The tension device according claim 1, wherein
the slider is configured to slide between a first extreme position and a second extreme position with respect to the frame body;
the spring is configured to push the slider toward the first extreme position when the tension force on the wire is less than the predetermined minimum tension force; and
the slider is configured to be moved toward the second extreme position against the pushing of the spring when the tension force on the wire is greater than the predetermined maximum tension force.
The tension device according claim 2, wherein
the slider is provided with a receiving hole, and one end of the spring is received in the receiving hole of the slider and is pushed against the slider.
The tension device according claim 3, wherein
the tensioning device further comprises a guide tube mounted onto the frame body, one end of the guide tube being fitted into the receiving hole of the slider so as to guide the slider to movie along the guide tube.

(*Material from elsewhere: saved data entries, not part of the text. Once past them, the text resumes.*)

Relaxed structures: ScGe2SbSe5

In ScGe2SbSe5, every Sc atom was replaced by Ga or In. Each began in the structure of ScGe2SbSe5, and the atoms and the lattice relaxed within its symmetry.

ScGe2SbSe5 (P3m1), relaxed in optPBE-vdW (VASP):
{"group": "P3m1", "cell": {"a": 3.931, "c": 17.807}, "sites": [["Ge", "1a", 0, 0, 0.3395], ["Ge", "1a", 0, 0, 0.6602], ["Sb", "1c", "2/3", "1/3", 0.8939], ["Sc", "1b", "1/3", "2/3", 0.1068], ["Se", "1a", 0, 0, 0.0111], ["Se", "1b", "1/3", "2/3", 0.4159], ["Se", "1b", "1/3", "2/3", 0.803], ["Se", "1c", "2/3", "1/3", 0.1843], ["Se", "1c", "2/3", "1/3", 0.5853]]}

ScGe2SbSe5 (P3m1), relaxed in optB88-vdW (SIESTA):
{"group": "P3m1", "cell": {"a": 3.959, "c": 17.634}, "sites": [["Ge", "1a", 0, 0, 0.3394], ["Ge", "1a", 0, 0, 0.6579], ["Sb", "1c", "2/3", "1/3", 0.8939], ["Sc", "1b", "1/3", "2/3", 0.109], ["Se", "1a", 0, 0, 0.0136], ["Se", "1b", "1/3", "2/3", 0.4174], ["Se", "1b", "1/3", "2/3", 0.8013], ["Se", "1c", "2/3", "1/3", 0.1861], ["Se", "1c", "2/3", "1/3", 0.5814]]}

GaGe2SbSe5 (P3m1), relaxed in r2SCAN+rVV10 (our DFT code):
{"group": "P3m1", "cell": {"a": 3.837, "c": 16.945}, "sites": [["Ga", "1b", "1/3", "2/3", 0.1135], ["Ge", "1a", 0, 0, 0.3318], ["Ge", "1a", 0, 0, 0.6615], ["Sb", "1c", "2/3", "1/3", 0.8988], ["Se", "1a", 0, 0, 0.0135], ["Se", "1b", "1/3", "2/3", 0.4104], ["Se", "1b", "1/3", "2/3", 0.801], ["Se", "1c", "2/3", "1/3", 0.1861], ["Se", "1c", "2/3", "1/3", 0.5833]]}

GaGe2SbSe5 (P3m1), relaxed in rVV10 (our DFT code):
{"group": "P3m1", "cell": {"a": 3.953, "c": 16.818}, "sites": [["Ga", "1b", "1/3", "2/3", 0.1174], ["Ge", "1a", 0, 0, 0.3343], ["Ge", "1a", 0, 0, 0.6575], ["Sb", "1c", "2/3", "1/3", 0.8969], ["Se", "1a", 0, 0, 0.0124], ["Se", "1b", "1/3", "2/3", 0.4139], ["Se", "1b", "1/3", "2/3", 0.7974], ["Se", "1c", "2/3", "1/3", 0.1923], ["Se", "1c", "2/3", "1/3", 0.5779]]}

GaGe2SbSe5 (P3m1), relaxed in optPBE-vdW (VASP):
{"group": "P3m1", "cell": {"a": 3.924, "c": 17.265}, "sites": [["Ga", "1b", "1/3", "2/3", 0.1138], ["Ge", "1a", 0, 0, 0.3321], ["Ge", "1a", 0, 0, 0.6602], ["Sb", "1c", "2/3", "1/3", 0.8995], ["Se", "1a", 0, 0, 0.0125], ["Se", "1b", "1/3", "2/3", 0.4102], ["Se", "1b", "1/3", "2/3", 0.8029], ["Se", "1c", "2/3", "1/3", 0.1865], ["Se", "1c", "2/3", "1/3", 0.5823]]}

GaGe2SbSe5 (P3m1), relaxed in optB88-vdW (SIESTA):
{"group": "P3m1", "cell": {"a": 3.967, "c": 17.096}, "sites": [["Ga", "1b", "1/3", "2/3", 0.1159], ["Ge", "1a", 0, 0, 0.3328], ["Ge", "1a", 0, 0, 0.6582], ["Sb", "1c", "2/3", "1/3", 0.8987], ["Se", "1a", 0, 0, 0.0128], ["Se", "1b", "1/3", "2/3", 0.4121], ["Se", "1b", "1/3", "2/3", 0.8006], ["Se", "1c", "2/3", "1/3", 0.1899], ["Se", "1c", "2/3", "1/3", 0.579]]}

InGe2SbSe5 (P3m1), relaxed in r2SCAN+rVV10 (our DFT code):
{"group": "P3m1", "cell": {"a": 3.929, "c": 16.884}, "sites": [["Ge", "1a", 0, 0, 0.3394], ["Ge", "1a", 0, 0, 0.6613], ["In", "1b", "1/3", "2/3", 0.1118], ["Sb", "1c", "2/3", "1/3", 0.8902], ["Se", "1a", 0, 0, 0.0056], ["Se", "1b", "1/3", "2/3", 0.4161], ["Se", "1b", "1/3", "2/3", 0.7958], ["Se", "1c", "2/3", "1/3", 0.1942], ["Se", "1c", "2/3", "1/3", 0.5856]]}

InGe2SbSe5 (P3m1), relaxed in rVV10 (our DFT code):
{"group": "P3m1", "cell": {"a": 4.033, "c": 16.828}, "sites": [["Ge", "1a", 0, 0, 0.3414], ["Ge", "1a", 0, 0, 0.6559], ["In", "1b", "1/3", "2/3", 0.1154], ["Sb", "1c", "2/3", "1/3", 0.8893], ["Se", "1a", 0, 0, 0.0061], ["Se", "1b", "1/3", "2/3", 0.4191], ["Se", "1b", "1/3", "2/3", 0.7936], ["Se", "1c", "2/3", "1/3", 0.2002], ["Se", "1c", "2/3", "1/3", 0.5788]]}

InGe2SbSe5 (P3m1), relaxed in optPBE-vdW (VASP):
{"group": "P3m1", "cell": {"a": 4.009, "c": 17.244}, "sites": [["Ge", "1a", 0, 0, 0.3396], ["Ge", "1a", 0, 0, 0.6594], ["In", "1b", "1/3", "2/3", 0.1121], ["Sb", "1c", "2/3", "1/3", 0.8917], ["Se", "1a", 0, 0, 0.005], ["Se", "1b", "1/3", "2/3", 0.4158], ["Se", "1b", "1/3", "2/3", 0.7982], ["Se", "1c", "2/3", "1/3", 0.1943], ["Se", "1c", "2/3", "1/3", 0.5838]]}

InGe2SbSe5 (P3m1), relaxed in optB88-vdW (SIESTA):
{"group": "P3m1", "cell": {"a": 4.043, "c": 17.148}, "sites": [["Ge", "1a", 0, 0, 0.3402], ["Ge", "1a", 0, 0, 0.6571], ["In", "1b", "1/3", "2/3", 0.1135], ["Sb", "1c", "2/3", "1/3", 0.8917], ["Se", "1a", 0, 0, 0.0064], ["Se", "1b", "1/3", "2/3", 0.4174], ["Se", "1b", "1/3", "2/3", 0.797], ["Se", "1c", "2/3", "1/3", 0.1963], ["Se", "1c", "2/3", "1/3", 0.5805]]}

GaGe2SbSe5 (P3m1), held on the lattice of ScGe2SbSe5, relaxed in r2SCAN+rVV10 (our DFT code):
{"group": "P3m1", "cell": {"a": 3.865, "c": 17.367}, "sites": [["Ga", "1b", "1/3", "2/3", 0.1109], ["Ge", "1a", 0, 0, 0.3313], ["Ge", "1a", 0, 0, 0.6622], ["Sb", "1c", "2/3", "1/3", 0.9011], ["Se", "1a", 0, 0, 0.0129], ["Se", "1b", "1/3", "2/3", 0.4078], ["Se", "1b", "1/3", "2/3", 0.8069], ["Se", "1c", "2/3", "1/3", 0.1808], ["Se", "1c", "2/3", "1/3", 0.5861]]}

GaGe2SbSe5 (P3m1), held on the lattice of ScGe2SbSe5, relaxed in rVV10 (our DFT code):
{"group": "P3m1", "cell": {"a": 3.953, "c": 17.261}, "sites": [["Ga", "1b", "1/3", "2/3", 0.1153], ["Ge", "1a", 0, 0, 0.3339], ["Ge", "1a", 0, 0, 0.6583], ["Sb", "1c", "2/3", "1/3", 0.8984], ["Se", "1a", 0, 0, 0.012], ["Se", "1b", "1/3", "2/3", 0.4121], ["Se", "1b", "1/3", "2/3", 0.8014], ["Se", "1c", "2/3", "1/3", 0.1883], ["Se", "1c", "2/3", "1/3", 0.5804]]}

GaGe2SbSe5 (P3m1), held on the lattice of ScGe2SbSe5, relaxed in optPBE-vdW (VASP):
{"group": "P3m1", "cell": {"a": 3.931, "c": 17.807}, "sites": [["Ga", "1b", "1/3", "2/3", 0.1105], ["Ge", "1a", 0, 0, 0.3323], ["Ge", "1a", 0, 0, 0.6613], ["Sb", "1c", "2/3", "1/3", 0.9016], ["Se", "1a", 0, 0, 0.0118], ["Se", "1b", "1/3", "2/3", 0.4083], ["Se", "1b", "1/3", "2/3", 0.8083], ["Se", "1c", "2/3", "1/3", 0.1804], ["Se", "1c", "2/3", "1/3", 0.5856]]}

GaGe2SbSe5 (P3m1), held on the lattice of ScGe2SbSe5, relaxed in optB88-vdW (SIESTA):
{"group": "P3m1", "cell": {"a": 3.959, "c": 17.626}, "sites": [["Ga", "1b", "1/3", "2/3", 0.1128], ["Ge", "1a", 0, 0, 0.3327], ["Ge", "1a", 0, 0, 0.6602], ["Sb", "1c", "2/3", "1/3", 0.9001], ["Se", "1a", 0, 0, 0.012], ["Se", "1b", "1/3", "2/3", 0.4104], ["Se", "1b", "1/3", "2/3", 0.8046], ["Se", "1c", "2/3", "1/3", 0.1845], ["Se", "1c", "2/3", "1/3", 0.5827]]}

The tension device according claim 4, wherein
the spring is received in the guide tube and the receiving hole of the slider.

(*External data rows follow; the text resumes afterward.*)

Relaxed structures: CdHgS2

In CdHgS2, one Hg atom in 8 was replaced by Cu, Zn or Au. All runs used one cell of 32 atoms, in which the atoms and the lattice relaxed.

CdHgS2 (Pna21), relaxed in r2SCAN:
{"group": "Pna2_1", "cell": {"a": 7.239, "b": 8.348, "c": 6.809}, "sites": [["Cd", "4a", 0.0838, 0.6248, 0.0002], ["Hg", "4a", 0.0839, 0.1245, 0.0001], ["S", "4a", 0.0817, 0.6237, 0.6258], ["S", "4a", 0.0844, 0.1268, 0.6222]]}

Cu substituting for Hg in CdHgS2 (Pna21), 1 in 8, relaxed in r2SCAN:
32
Lattice="-7.1571 -0.01 -6.7899 7.1392 0.0028 -6.771 -0.0163 -8.2758 -6.7849" pbc="T T T"
Cd -0.619 -5.198 -17.036
S 0.551 -7.245 -16.106
Hg 0.578 -7.255 -13.568
Cd 0.563 -3.088 -13.566
Hg -3.051 -5.255 -13.528
Hg 4.256 -5.197 -13.543
S -4.416 -7.266 -12.782
S -0.492 -0.876 -12.845
S 2.967 -7.248 -12.662
S -0.63 -5.162 -12.681
S 2.968 -3.129 -12.729
Hg -0.614 -1.023 -10.328
Cd -4.229 -7.25 -10.244
Hg -4.187 -3.105 -10.174
Hg 2.954 -3.12 -10.153
Cd 2.904 -7.245 -10.119
Cd -0.59 -5.214 -10.132
S -3.003 -5.216 -9.346
S 4.174 -5.194 -9.325
S -6.602 -3.134 -9.343
S 0.541 -3.092 -9.318
S -2.979 -1.03 -9.315
S 4.138 -1.009 -9.328
S 0.582 -7.218 -9.112
Cu 0.586 -7.236 -6.795
Cd 0.578 -3.131 -6.766
Cd -3.041 -1.003 -6.766
Cd 4.226 -0.994 -6.785
S -0.458 -5.337 -6.008
S 2.991 -3.061 -5.955
S -0.643 -1.057 -5.918
Hg -0.553 -0.941 -3.353

Cu substituting for Hg in CdHgS2 (Pna21), 1 in 8, relaxed in PBEsol:
32
Lattice="-7.0905 -0.0071 -6.7251 7.0805 0.0012 -6.7144 -0.0098 -8.1906 -6.7234" pbc="T T T"
Cd -0.601 -5.144 -16.889
S 0.565 -7.169 -15.962
Hg 0.58 -7.178 -13.445
Hg -3.013 -5.197 -13.407
Hg 4.223 -5.145 -13.423
Cd 0.564 -3.048 -13.441
S -4.371 -7.188 -12.671
S -0.482 -0.857 -12.726
S 2.947 -7.173 -12.551
S -0.615 -5.107 -12.568
S 2.949 -3.095 -12.615
Cd -4.178 -7.172 -10.159
Hg -0.601 -1.009 -10.229
Hg -4.144 -3.072 -10.081
Hg 2.934 -3.088 -10.067
Cd 2.885 -7.17 -10.03
Cd -0.574 -5.165 -10.042
S -2.965 -5.158 -9.259
S -6.535 -3.099 -9.253
S 4.147 -5.139 -9.242
S 0.546 -3.059 -9.235
S -2.945 -1.017 -9.231
S 4.109 -0.999 -9.244
S 0.588 -7.147 -9.022
Cu 0.586 -7.163 -6.736
Cd 0.572 -3.104 -6.706
Cd -3.009 -0.987 -6.704
Cd 4.193 -0.988 -6.722
S -0.453 -5.29 -5.957
S 2.965 -3.035 -5.901
S -0.631 -1.045 -5.863
Hg -0.551 -0.937 -3.321

Zn substituting for Hg in CdHgS2 (Pna21), 1 in 8, relaxed in r2SCAN:
32
Lattice="-7.1945 -0.0005 -6.774 7.1929 -0.0011 -6.7723 -0.0004 -8.2961 -6.7742" pbc="T T T"
Cd -0.594 -5.203 -16.998
S 0.598 -7.243 -16.088
Hg 0.588 -7.268 -13.536
Hg -3.031 -5.213 -13.534
Hg 4.247 -5.23 -13.542
Cd 0.598 -3.104 -13.544
S -4.365 -7.279 -12.771
S -0.511 -0.908 -12.813
S -0.614 -5.168 -12.663
S 3.006 -3.135 -12.727
S 2.989 -7.275 -12.644
Hg -0.593 -1.007 -10.254
Cd -4.234 -7.259 -10.221
Hg -4.194 -3.113 -10.156
Hg 2.992 -3.118 -10.154
Cd 2.967 -7.264 -10.099
Cd -0.587 -5.205 -10.114
S -3 -5.223 -9.342
S 4.224 -5.199 -9.335
S -6.614 -3.137 -9.321
S 0.574 -3.096 -9.317
S -2.98 -1.03 -9.31
S 4.172 -1.004 -9.32
S 0.61 -7.237 -9.143
Zn 0.604 -7.257 -6.781
Cd 0.599 -3.124 -6.766
Cd -3.028 -1.024 -6.763
Cd 4.236 -0.998 -6.774
S -0.487 -5.317 -6
S 3.009 -3.07 -5.953
S -0.632 -1.061 -5.908
Hg -0.582 -0.994 -3.335

Zn substituting for Hg in CdHgS2 (Pna21), 1 in 8, relaxed in PBEsol:
32
Lattice="-7.1293 -0.0003 -6.7144 7.1285 -0.0012 -6.7135 0.0001 -8.2223 -6.7149" pbc="T T T"
Cd -0.586 -5.158 -16.849
S 0.595 -7.18 -15.944
Hg 0.585 -7.203 -13.413
Hg -3.001 -5.163 -13.417
Hg 4.209 -5.182 -13.425
Cd 0.594 -3.076 -13.426
S -4.318 -7.212 -12.658
S -0.509 -0.904 -12.696
S -0.607 -5.123 -12.555
S 2.98 -3.108 -12.614
S 2.965 -7.209 -12.535
Hg -0.587 -0.997 -10.159
Cd -4.193 -7.193 -10.131
Hg -4.158 -3.085 -10.067
Hg 2.964 -3.091 -10.067
Cd 2.943 -7.199 -10.012
Cd -0.58 -5.159 -10.028
S -2.972 -5.173 -9.259
S 4.187 -5.151 -9.253
S -6.554 -3.108 -9.239
S 0.569 -3.068 -9.237
S -2.954 -1.022 -9.23
S 4.133 -0.997 -9.239
S 0.604 -7.175 -9.07
Zn 0.6 -7.194 -6.722
Cd 0.593 -3.095 -6.709
Cd -3 -1.015 -6.705
Cd 4.196 -0.991 -6.715
S -0.485 -5.266 -5.946
S 2.981 -3.045 -5.899
S -0.626 -1.05 -5.856
Hg -0.581 -0.989 -3.306

Au substituting for Hg in CdHgS2 (Pna21), 1 in 8, relaxed in r2SCAN:
32
Lattice="-7.19 -0.01 -6.8327 7.1554 0.0047 -6.796 -0.0258 -8.3379 -6.8176" pbc="T T T"
Cd -0.651 -5.226 -17.062
S 0.531 -7.301 -16.191
Hg 0.582 -7.308 -13.634
Hg -3.054 -5.258 -13.614
Hg 4.228 -5.196 -13.609
Cd 0.558 -3.13 -13.633
S -4.303 -7.307 -12.769
S 2.986 -7.296 -12.761
S -0.631 -5.209 -12.774
S 2.956 -3.125 -12.78
S -0.567 -1.003 -12.832
Hg -0.639 -1.05 -10.298
Cd -4.232 -7.305 -10.226
Cd 2.919 -7.296 -10.214
Cd -0.627 -5.227 -10.226
Hg -4.223 -3.129 -10.234
Hg 2.95 -3.139 -10.202
S -3.025 -5.231 -9.385
S 4.149 -5.236 -9.364
S -6.637 -3.151 -9.385
S 0.535 -3.139 -9.358
S -3.036 -1.032 -9.364
S 4.142 -1.036 -9.353
S 0.546 -7.283 -9.334
Au 0.603 -7.29 -6.85
Cd 0.579 -3.132 -6.809
Cd -3.046 -1.02 -6.814
Cd 4.217 -1.028 -6.807
S -0.53 -5.254 -5.973
S 2.983 -3.096 -5.974
S -0.641 -1.054 -5.988
Hg -0.588 -1.003 -3.42

Au substituting for Hg in CdHgS2 (Pna21), 1 in 8, relaxed in PBEsol:
32
Lattice="-7.1258 -0.0076 -6.7589 7.1176 0.0027 -6.75 -0.0101 -8.2406 -6.7574" pbc="T T T"
Cd -0.613 -5.16 -16.912
S 0.572 -7.214 -16.056
Hg 0.601 -7.22 -13.523
Hg -2.997 -5.198 -13.489
Hg 4.209 -5.134 -13.497
Cd 0.576 -3.077 -13.511
S -4.253 -7.22 -12.666
S 2.984 -7.211 -12.659
S -0.597 -5.144 -12.661
S 2.954 -3.082 -12.671
S -0.553 -0.977 -12.708
Hg -0.617 -1.041 -10.193
Cd -4.174 -7.216 -10.146
Cd 2.925 -7.211 -10.136
Cd -0.595 -5.174 -10.135
Hg -4.172 -3.095 -10.135
Hg 2.951 -3.1 -10.119
S -2.972 -5.169 -9.297
S 4.147 -5.172 -9.287
S -6.563 -3.107 -9.287
S 0.56 -3.104 -9.275
S -2.99 -1.021 -9.276
S 4.141 -1.022 -9.279
S 0.583 -7.201 -9.239
Au 0.593 -7.211 -6.787
Cd 4.189 -1.022 -6.754
Cd 0.582 -3.109 -6.747
Cd -3.005 -1.002 -6.748
S -0.529 -5.208 -5.919
S 2.967 -3.071 -5.924
S -0.62 -1.043 -5.933
Hg -0.577 -0.989 -3.391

The tension device according claim 1, wherein
the slider is provided with a mounting hole, and a mounting shaft is fitted in the mounting hole, such that the roller is rotatably mounted on the mounting shaft.

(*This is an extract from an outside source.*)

Relaxed structures: KGaSe2

In KGaSe2, one Se atom in 16 was replaced by S or As. All runs used one cell of 32 atoms, in which the atoms and the lattice relaxed.

KGaSe2 (C2/c), relaxed in r2SCAN+D3(BJ)-ATM:
{"group": "C2/c", "cell": {"a": 8.323, "b": 10.55, "c": 6.276, "beta": 121.69}, "sites": [["Ga", "4e", 0, 0.493, 0.75], ["K", "4e", 0, 0.1255, 0.25], ["Se", "8f", 0.1897, 0.3805, 0.1415]]}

The tension device according claim 6, further comprising a blocking mechanism configured to prevent the wire from slipping off from the roller.
The tension device according claim 7, wherein
the mounting shaft protrudes from an outer side of the roller, and the blocking mechanism is mounted on one end of the mounting shaft which protrudes from the outer side of the roller.
The tension device according claim 8, wherein
the blocking mechanism comprises a blocking portion facing an outer circumferential surface of the roller and configured for preventing the wire from slipping off from the roller.
The tension device according claim 8, wherein the blocking mechanism comprises:
a first member mounted at an end of the mounting shaft and facing an outer side surface of the roller; and

a second member connected to the first member and having a blocking portion facing an outer circumferential surface of the roller;

wherein the second member is provided with an elongated mounting groove and is connected to the first member by a connector inserted into the mounting groove, and

wherein spacing between the blocking portion and the outer circumferential surface of the roller is allowed to be adjusted by changing the position of the connector in the mounting groove.
The tension device according claim 1, wherein
the wire is a circular cable, and the roller is provided with a V-shaped receiving groove configured to receive the circular cable.
The tension device according claim 1, wherein
the wire is a ribbon cable, and the roller is provided with a rectangular receiving groove configured to receive the ribbon cable.